My reading goal
Read in a convincing tone of voice. ‘Should Zoos Close?’
Yes: Bernie Wright – press officer of the Alliance for Animal Rights (AFAR)
A zoo is simply a collection of animals. It makes money by attracting paying visitors. The quality of life for the animals varies from totally inadequate to barely adequate.
Three thousand years ago, when zoos were started in the Middle East, animals were merely objects of curiosity from faraway places. Trapped from the wild, sometimes with parent animals being killed (young animals being easier to train and manage), many of them died on their long and horrific journeys to other continents and climates. These animals were treated as prized public attractions. They experienced fear, hardship, an alien environment, barren enclosures, and their mental and physical needs were ignored.
In 2008, Dublin Zoo sits on roughly 60 acres. It boasts such habitats as African plains, fringes of the Arctic, rainforests, the Kaziranga forest trail and shops and restaurants. All of this and 600 animals as well, ranging from tigers, elephants, and chimps to red pandas. Even with limited mathematical skills, 100 animals per acre hardly seems like a miraculous natural environment.
To quote the zoo, it invites visitors to ‘go wild in the heart of the city’. It’s a pity the animals cannot do the same. Indeed, it is well known that elephants can roam more than 40 miles in a day in their natural surroundings. Explain this to the Dublin Zoo elephants.
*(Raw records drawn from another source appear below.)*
Predictions of a model fitted to DFT for materials that may not exist.

ML-r²SCAN+rVV10 gives CdS(11-20) [P6_3mc] on top of HgCdTe2(100) [P-4m2] [zincblende (110)] an interface dipole potential step ΔV of 0.37 eV.
ML-DFT-r2SCAN gives Sn3CoZn2 (Cmmm) a spectral reflectance R(λ) at 633 nm of 63.5 %.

Machine-learning estimates for known or invented materials (not calculations)

1. MnAuS (C2/m): ML-r2SCAN+rVV10 light transmittance τ<sub>v</sub> of a 10 nm layer 40.0 %
2. ZnAl4 (Fmmm): ML-r2SCAN light transmittance τ<sub>v</sub> of a 10 nm layer 7.35 %
3. Y2MgZr5InGa (R-3m): ML-r2SCAN light transmittance τ<sub>v</sub> of a 10 nm layer 22.8 %
4. tetragonal AgAuYCa (P4mm, tetragonal): ML-r2SCAN light transmittance τ<sub>v</sub> of a 10 nm layer 55.8 %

Machine-learning estimates for materials that may not exist

When trigonal Cs2SeO3 in P-3m1, no. 164 is calculated with ML-r2SCAN meta-GGA (remark: without LO-TO splitting), the maximum zone-center phonon frequency (no LO-TO splitting) is 799 1/cm.
We ran ML-r²SCAN+rVV10 with HSE06 band edges on cubic TiN(100) on a zircon-type YVO4(100) substrate (remark: this method failed a lab check) and found that its Φ_Bn is 0.29 eV.
When monoclinic Na2AlRhO4 in P21/m, no. 11 is calculated with ML-r²SCAN+U, the rigidity modulus is 90 GPa.
We ran ML-r²SCAN+U+rVV10 on the (101) face of orthorhombic Ag2CoF5 in Pbam, no. 55 and found that its surface energy per unit area is 0.61 J m-2.
When orthorhombic CuRhTe3 in Cmc21, no. 36 is calculated with ML-r²SCAN+rVV10, the predicted bandgap energy is 0.00 eV.
We ran ML-r2SCAN meta-GGA on the (100) face of orthorhombic CsTlTiO3 in Cmcm, no. 63 and found that its ionization potential is 4.37 eV.
We ran ML-r²SCAN with HSE06's shift on amorphous Hf76Ga24 oxide (remark: a learned potential made the glass; this method failed a lab check) and found that its predicted E_Tauc is 5.29 eV.
When GaN/In0.0625Al0.625Ga0.3125N on GaN(10−10) is calculated with ML-HSE06 + spin-orbit coupling (remark: this method failed a lab check), the conduction band step from GaN to In0.0625Al0.625Ga0.3125N is 0.43 eV.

crystal, space group, theory, predicted Eg [eV]
YMnAlSiPt₅, #123, ML-r2SCAN, 0.00
Ba₃SnO, #74, ML-r2SCAN+rVV10, 0.00
HfScZn4Ga2Si2, I-4, ML-r2SCAN, 0.00
TaNb₂Zn, #123, ML-r2SCAN, 0.00
Ba₄Ga₃Sn₉As₁₂, #47, ML-r2SCAN+rVV10, 0.00
BaZrAlSbO7, C2/m, ML-r2SCANh, 5.04
Ti₂Fe₄Al₃, #164, ML-r2SCAN, 0.00
Ba₆Pu₃Cr₅Pb₆O₂₈, #225, ML-r2SCAN+U, 1.04
Ni₅SiO₇, #160, ML-r2SCAN+U, 2.77
TaW₂N₅, #143, ML-r2SCAN, 0.00
Lu₂Ga₃O₇, #194, ML-r2SCAN, 0.00
NiRh₃B₂, #115, ML-r2SCAN, 0.00
Na6LiBe2CrH14, P-3m1, ML-r2SCAN, 3.29
Ge₃₀H₂₈S₂, #2, ML-r2SCAN+rVV10, 1.72
Cs₂Rb₄O, #142, ML-PBEsol, 0.00
Y₄SnS₂, #63, ML-r2SCAN+rVV10, 0.00
ScSb₃Pt₃Se₉S₃, #2, ML-r2SCAN+rVV10, 0.67
CuGeF₆, #148, ML-r2SCAN+rVV10, 0.98
MnPd₂, #164, ML-r2SCAN, 0.00
CaBaAu4O8, I-4, ML-r2SCAN, 1.89
S₅Ge₂Bi, #1, ML-r2SCAN, 1.70
RhTe, #164, ML-r2SCAN+D4, 0.00
Hf₂AgZn₂, #127, ML-r2SCAN, 0.00
GeZrPdZn, #25, ML-r2SCAN, 0.00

Machine-learning estimates (not first-principles results).

ML-DFT (r2SCAN) predicts that a-Co₀.₈₉B₀.₀₄P₀.₀₇ (remark: a learned potential made the glass) has a mass per unit volume of 8.53 g/cc.
ML-r²SCAN+rVV10 gives glassy SiAlOxNy (Si:Al = 70:30, O:N = 78:22) (remark: a learned potential made the glass) a mass per unit volume of 2.65 g/cc.
ML-r²SCAN+rVV10 gives amorphous Hf83Ga17 oxide (remark: a learned potential made the glass) a mass per unit volume of 8.90 g/cc.
ML-r²SCAN+rVV10 predicts that glassy Ge₀.₂₁Te₀.₁₅Se₀.₆₄ (remark: a learned potential made the glass) has a mass per unit volume of 4.43 g/cc.
ML-r²SCAN+rVV10 predicts that amorphous Si43B35Al22 oxide (remark: a learned potential made the glass) has a mass per unit volume of 2.18 g/cc.
ML-r²SCAN+rVV10 predicts that glassy SiMgOxNy (Si:Mg = 93:7, O:N = 71:29) (remark: a learned potential made the glass) has a mass per unit volume of 2.57 g/cc.
ML-r²SCAN+rVV10 predicts that glassy Ge₀.₁₈Sb₀.₃₅S₀.₄₇ (remark: a learned potential made the glass) has a mass per unit volume of 4.23 g/cc.
ML-DFT (r2SCAN) predicts that a-Fe₀.₅₂Hf₀.₀₉B₀.₃₉ (remark: a learned potential made the glass) has a mass per unit volume of 8.19 g/cc.
ML-r²SCAN+rVV10 predicts that glassy SiSrOxNy (Si:Sr = 71:29, O:N = 41:59) (remark: a learned potential made the glass) has a mass per unit volume of 3.40 g/cc.
ML-r²SCAN+rVV10 gives amorphous Sb77Zr23 oxide (remark: a learned potential made the glass) a mass per unit volume of 5.57 g/cc.
ML-r²SCAN+rVV10 predicts that glassy Zr₀.₃₉Nb₀.₃₈Si₀.₁₅Al₀.₀₈O₂.₁₅ (remark: a learned potential made the glass) has a mass per unit volume of 4.46 g/cc.
ML-r²SCAN+rVV10 gives glassy Sn₀.₂₉Se₀.₇₁ (remark: a learned potential made the glass) a mass per unit volume of 4.91 g/cc.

Task: estimate the ML-r2SCAN+rVV10 with HSE06 band edges result for Fm-3m SrCl2(111) on I4/mmm Ba2ZnN2(001).
Answer: band offset VBM(SrCl2) − VBM(Ba2ZnN2) -5.66 eV

Task: estimate the ML-r2SCAN+rVV10 with HSE06 band edges result for the orthorhombic Ag2SiO3(010)/high-temperature BaSiO3(001) interface.
Answer: band offset VBM(Ag2SiO3) − VBM(BaSiO3) 1.46 eV

Task: estimate the ML-r2SCAN+rVV10 with HSE06 band edges result for the hexagonal WSe2(0001)/orthorhombic FeSe2(010) interface, lattice match 2.
Answer: band offset VBM(WSe2) − VBM(FeSe2) 0.35 eV

Task: estimate the ML-r2SCAN+rVV10 with HSE06 band edges result for the wolframite-type ZnWO4(110)/cubic antiperovskite Na3OCl(110) interface.
Answer: band offset VBM(ZnWO4) − VBM(Na3OCl) -3.17 eV

Q: What does ML-r2SCAN+rVV10 with HSE06 band edges give for the cubic KBr(100)/trigonal SiO2(10-11) interface, lattice match 2?
A: The band offset VBM(KBr) − VBM(SiO2) is 2.24 eV.

Q: What does ML-r2SCAN+rVV10 with HSE06 band edges give for P41212 TeO2(100) on Pnma SrCaSi(100)?
A: The band offset VBM(TeO2) − VBM(SrCaSi) is -2.36 eV.

Q: What does ML-r2SCAN+rVV10 with HSE06 band edges give for the trigonal MgCl2(0001)/antifluorite Na2Te(111) interface?
A: The band offset VBM(MgCl2) − VBM(Na2Te) is -4.79 eV.

Q: What does ML-r2SCAN+rVV10 with HSE06 band edges give for P42/nmc HfO2(001) on P-3m1 La2O2Se(01-11)?
A: The band offset VBM(HfO2) − VBM(La2O2Se) is -2.73 eV.

Q: What does ML-r2SCAN+rVV10 with HSE06 band edges give for I-42d CdGeAs2(100) on Fm-3m CaF2(110)?
A: The band offset VBM(CdGeAs2) − VBM(CaF2) is 5.37 eV.

Q: What does ML-r2SCAN+rVV10 with HSE06 band edges give for the tetragonal Cu2ZnSnSe4(100)/rhombohedral Ga2O3(0001) interface?
A: The band offset VBM(Cu2ZnSnSe4) − VBM(Ga2O3) is 1.91 eV.

Q: What does ML-r2SCAN+rVV10 with HSE06 band edges give for F-43m GaAs(110) on Im-3 CoSb3(110)?
A: The band offset VBM(GaAs) − VBM(CoSb3) is -0.33 eV.

Q: What does ML-r2SCAN+rVV10 with HSE06 band edges give for the monoclinic V2O5(001)/tetragonal PrOI(001) interface (remark: 4f levels left out)?
A: The band offset VBM(V2O5) − VBM(PrOI) is -2.27 eV.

Most animals on display in zoos are not threatened by extinction, yet captive breeding programmes are one of the most common reasons that zoos use to justify their existence. They try to save species that are faltering in the wild from going extinct. When asked, ‘How many animals have been reintroduced back into the wild by Dublin Zoo since the 1800s?’, the answer was, ‘We have none in the records, but possibly a golden lion tamarin was released to a protective area in South America six years ago.’ Strangely, there are no statistics for released animals.